Help with GHPython treehelper needed


I need your help regarding accessing items from a tree using GHPython. Please see attached image:

Here is the corresponding GH file: (7.2 KB)

What is the correct way to access the individual elements (like the green marked 11.4 in this example)? I tried tree_to_list from treehelpers, but for some reason, although I can access the {0;x} elements, I cannot access the {1;x} elements.

Shoould be really easy… for someone who knows how to do it.

How can I check programmatically that there is {0;x} and {1;x} but no {2;x} ?

Is there an article / video you could recommend to better understand the topic? I already watched some videos about data trees, but when it comes to the details, I am still lost. :frowning:

Thank you for your support.

Just found that x.Branch(5)[1][0] works. But this is not a very elegant solution. How to get there using something like …{1;1}[1][0] ?

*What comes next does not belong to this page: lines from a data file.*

Calculated properties

A two-dimensional structure of 4H-stannic sulfide (2-layer stack) was studied in DFT (LDA), where its ionization energy equals 6.9 eV. Experiment gives SnS2 (P-3m1) an ionisation energy of 6.44 eV (single crystal, 300 K, slight surface contamination, possible band bending, XPS).
A slab cut parallel to the (11-20) plane of sodium yttrium tetrafluoride (~8 Å thick ({110} of the parent cubic lattice), outermost Y replaced by Tl) was studied in DFT (PBE), where its ionization energy equals 7.7 eV.
A sheet of Bi3SbTe6 (Cm) (1 layer) was studied in DFT (LDA), where its ionization energy equals 5.5 eV.
Within DFT (LDA), a (010) slab of monoclinic copper germanium sulphide (Cc) (16.7 Å thick) is found to have an ionization energy of 5.3 eV.
Within DFT (LDA), a two-dimensional structure of SnBiSbTe4 (R3m) (layer number N = 1) (remark: doubtful) is found to have an ionization energy of 5.2 eV.
Within r2SCAN+D3(BJ), the (10-10) surface of Mg2SnS3 (P-3m1) (6.6 Å film) is found to have an ionization energy of 6.0 eV.
Within DFT (LDA), a two-dimensional structure of CaCdBr4 (P2/m) (layer number N = 1) is found to have an ionization energy of 7.7 eV.
The (100) surface of FeTeS (Pmn21) (7.2 Å film) was studied in LDA+U (remark: doubtful), where its ionization energy equals 5.2 eV.
The (010) surface of GaAl3As4 (Cm) (9.9 Å film) was studied in HSE06@PBE, where its ionization energy equals 5.8 eV.
A (110) slab of zinc-blende indium mononitride (7.1 Å thick) was studied in PBE+D3(BJ), where its ionization energy equals 5.3 eV.
A (11-20) slab of ordered Ga0.4In0.6As (R3m) (8.4 Å thick) was studied in DFT (r2SCAN), where its ionization energy equals 5.2 eV.
Within HSE06@PBE, a (010) slab of PbSnS2 (Amm2) (8.2 Å thick) is found to have an ionization energy of 5.6 eV.
Within DFT (LDA), a (110) slab of anatase titanium(IV) oxide (I41/amd) (5.3 Å thick) is found to have an ionization energy of 7.5 eV. When TiO2 (anatase, I41/amd) is measured, the ionisation energy is 7.3 eV (valence band maximum relative to vacuum).
Within HSE06@PBE, a two-dimensional structure of 3R-moly disulfide (2-layer stack) (remark: doubtful) is found to have an ionization energy of 5.5 eV. Experiment gives MoS2 (2H monolayer, P63/mmc) an ionisation energy of 6.02 eV (monolayer, UPS).
Within HSE06@PBE, a (110) slab of zinc monoxide (F-43m) (6.5 Å thick) is found to have an ionization energy of 7.5 eV. In experiments on ZnO (P63mc), the ionisation energy is 7.92 eV.
Within PBE0@PBE, a (0001) slab of corundum-type diindium trioxide (7.4 Å thick) is found to have an ionization energy of 8.2 eV. Measurements on In2O3 (Ia-3) find an ionisation energy of 8.15 eV.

Try this, maybe it will gve you some ideas:

import ghpythonlib.treehelpers as th
import Grasshopper.Kernel.Data.GH_Path as gp

print x.BranchCount # 8 
print len(x.Branch(0)) # 6
print x.DataCount   # 48 = 8 x 6

print x.Branch(3)[1].X
print x.Branch(5)[1].X

print x.Path(0)

path = gp(1,0)
print x.PathExists(path)

for i in x.Paths:
    if i[0]==1: print i

also this:


Thanks @Adam_M that works nicely and has everything I need to continue!

Therefore I marked your answer as the solution.

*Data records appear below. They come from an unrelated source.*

DFT results

Within r2SCAN+rVV10, Pnnm FeSe2(010) on F-43m ZnTe(110) is found to have a work of separation per unit area of 0.452 J/m^2, a shortest distance across the interface of 2.45 angstrom and an interfacial dipole energy of 0.305 eV.

Within HSE06 with spin–orbit coupling, the interface of InAlSb (12.5% In) with GaSb, strained to GaSb (001) is found to have a conduction band offset E<sub>c</sub>(GaSb) − E<sub>c</sub>(In<sub>0.125</sub>Al<sub>0.875</sub>Sb) of -0.429 eV, a valence band offset E<sub>v</sub>(In<sub>0.125</sub>Al<sub>0.875</sub>Sb) − E<sub>v</sub>(GaSb) of -0.334 eV, a computed bandgap of In<sub>0.125</sub>Al<sub>0.875</sub>Sb of 1.35 eV and a computed bandgap of GaSb of 0.589 eV.

the SrHg(100) [Pm-3m]/CdSiAs<sub>2</sub>(101) [I-42d] interface was studied in r2SCAN+rVV10 (remark: this method failed a lab check: work of separation), where its work of separation per unit area equals 1.39 J/m^2.

Within r2SCAN+rVV10, the ScPdSb(100) [F-43m]/ZnTe(100) [F-43m] interface, lattice match 2 is found to have a work of separation per unit area of 1.54 J/m^2, a shortest distance across the interface of 2.69 angstrom and an interfacial dipole energy of -0.393 eV.

the TiAlN<sub>2</sub>(001) [P4/mmm] [rock salt (100)]/YCuO<sub>2</sub>(11-20) [P6<sub>3</sub>/mmc] interface was studied in r2SCAN+rVV10, where its shortest distance across the interface equals 1.99 angstrom and its interfacial dipole energy equals -0.435 eV.

Within r2SCAN+rVV10, monolayer arsenene/CoSi<sub>2</sub>(110) (remark: the sheet didn't stay whole) is found to have a rigid work of separation of 1.58 J/m^2, an interfacial separation d<sub>int</sub> of 2.31 angstrom, a WF of the contact of 5.07 eV and a vacuum level shift on adding the 2D layer of -0.770 eV.

BaAgSb(10-10) [P6<sub>3</sub>/mmc]/RbTmS<sub>2</sub>(0001) [R-3m], lattice match 2 was studied in r2SCAN+rVV10 with HSE06 band edges (remark: 4f levels left out), where its valence band offset E<sub>v</sub>(BaAgSb) − E<sub>v</sub>(RbTmS<sub>2</sub>) equals -0.0698 eV and its conduction band offset E<sub>c</sub>(BaAgSb) − E<sub>c</sub>(RbTmS<sub>2</sub>) equals -2.90 eV.

Within r2SCAN+rVV10 with HSE06 band edges, Fm-3m Au(111) on I-42d AgInTe2(110), fit 2 (remark: this method failed a lab check: a barrier's change between two metals on one substrate) is found to have an n-type Schottky barrier of 0.217 eV and a p-type Schottky barrier of 0.579 eV.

One thing was missing, so in case anyone out there now wants to know how to access the red marked “13.5” from my initial post - it is now pretty easy (based on the solution):

print x.Branch(gp(1,1))[1][0]

Means branch {1;1} list element 1 index 0

Thanks @inno for showing this solution. I tried it and it works perfectly as well. So now I have two different solutions that both work properly. Unfortunately I can only mark one as the solution. But yours is one as well.

to get to 13.5 value using the method from @inno, it would be

print test[1][1][1][0]


print test[1][1][1].X